Scuderia Ferrari are currently going through a tumultuous period in Formula 1, languishing 6th in the overall Constructors’ Standings. You would have to go four decades back for the last time Ferrari were 6th or worse in the Championship. In 1980, Jody Scheckter and Gilles Villeneuve only managed a 10th spot in the final standings for the iconic team.
Ferrari have won 10 Championships since then, but are yet to win one since Kimi Raikkonen did so in 2008. The 40-year-old ‘Ice Man’ is more-often-than-not putting in more in his Alfa Romeo than the current Ferrari drivers Sebastian Vettel and Charles Leclerc.
This is a major course of concern for the leadership of Ferrari – past and present – something which Mattia Binotto has acknowledged. He sounds optimistic of turning things around, though, and also put water on any fears the ever-present Italian team will not continue in the sport.
“It is, of course, a very difficult period, but I think everyone at Ferrari still believes in F1 and it is very good to see that we are working so well together in this difficult year.”
“Ferrari has always been part of F1 and in the future Ferrari will be part of the sport for a long time to come.”
Binotto: “For 2021, a brand new engine will be there, we are working very hard on the dyno and we are developing it as much as we can. A few freedom on the aero next year too. Our objective is to make sure next year is a better season compared to the current one.”#Ferrari
— tami. (@Vetteleclerc) September 20, 2020
Formula 1 more competitive now – Binotto
Binotto also opined that F1 has become ultra-competitive now, with even teams like Racing Point and AlphaTauri not giving an inch. He went on to point out that both of their main rivals, Mercedes and Red Bull Racing, took time to feel themselves in the sport before dominating in the last decade.

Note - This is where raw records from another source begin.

Formula  Space group  Case  Theory  Result
Bi2O4Sr  C2/m  substitutional Pb on the Bi site  the study of a defect (r2SCAN+rVV10, against HSE06's band edges, with one trapped carrier's self-interaction removed)  E_f(defect) at EF = (EV + EC)/2 for the most favorable chemical potentials 0.35 eV
Ag2In2SSe3  C2  Na in an interstitial position  the study of a defect (r2SCAN+rVV10, against HSE06's band edges)  E_f(defect) at EF = (EV + EC)/2 for the most favorable chemical potentials 1.00 eV; formation energy of the interstitial with the Fermi level at midgap, referenced to the pure element -1.24 eV
Be2GeN4Si  I-4  substitutional As on the Si site  the study of a defect (r2SCAN, against HSE06's band edges, with one trapped carrier's self-interaction removed)  E_f(defect) at EF = (EV + EC)/2 for the most favorable chemical potentials 1.59 eV
BeCdGe2As4  I-4  interstitial H  the study of a defect (r2SCAN, against HSE06's band edges)  E_f(defect) at EF = (EV + EC)/2 for the most favorable chemical potentials 1.81 eV
CdCu2GeS2Se2  C2  substitutional Cr on the Ge site  the study of a defect (r2SCAN, against HSE06's band edges)  E_f(defect) at EF = (EV + EC)/2 for the most favorable chemical potentials 1.11 eV
wurtzite-stannite copper cadmium germanium sulfide  -  substitutional In on the Cd site  the study of a defect (r2SCAN, against HSE06's band edges)  E_f(defect) at EF = (EV + EC)/2 for the most favorable chemical potentials 0.46 eV
Ag2GeHgS3Se  Cm  substitutional Fe on the Ag site  the study of a defect (r2SCAN, against HSE06's band edges)  E_f(defect) at EF = (EV + EC)/2 for the most favorable chemical potentials 0.08 eV
S3Sb16Se21  P-1  substitutional Li on the Sb site  the study of a defect (r2SCAN+rVV10, against HSE06's band edges)  E_f(defect) at EF = (EV + EC)/2 for the most favorable chemical potentials 0.20 eV
Na2Re3Se6  C2/c  As on Se's site  the study of a defect (r2SCAN+rVV10, against HSE06's band edges)  E_f(defect) at EF = (EV + EC)/2 for the most favorable chemical potentials 0.34 eV
CaGe2O5  P-1  substitutional Na on the Ca site  the study of a defect (r2SCAN, against HSE06's band edges, with one trapped carrier's self-interaction removed)  E_f(defect) at EF = (EV + EC)/2 for the most favorable chemical potentials 0.45 eV
Mg4STe3  Pmm2  substitutional Li on the Mg site  the study of a defect (r2SCAN+rVV10, against HSE06's band edges, with one trapped carrier's self-interaction removed)  E_f(defect) at EF = (EV + EC)/2 for the most favorable chemical potentials 0.21 eV
HfO6Sr4  R-3c  P in an interstitial position  the study of a defect (r2SCAN, against HSE06's band edges)  E_f(defect) at EF = (EV + EC)/2 for the most favorable chemical potentials 3.00 eV; formation energy of the interstitial with the Fermi level at midgap, referenced to the pure element 2.14 eV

“I think there is a lot more competition now. We have enormously strong opponents, so the level of organisation and development is much higher. It took Ferrari six years with Schumacher to do that and Red Bull Racing and Mercedes also needed time to become dominant.”
This statement, though, does not take away the fact that Ferrari are not showing even an iota of competitiveness. Just because there is more competition, it doesn’t allow a team like Ferrari to find themselves in the bottom half of the races, and the table.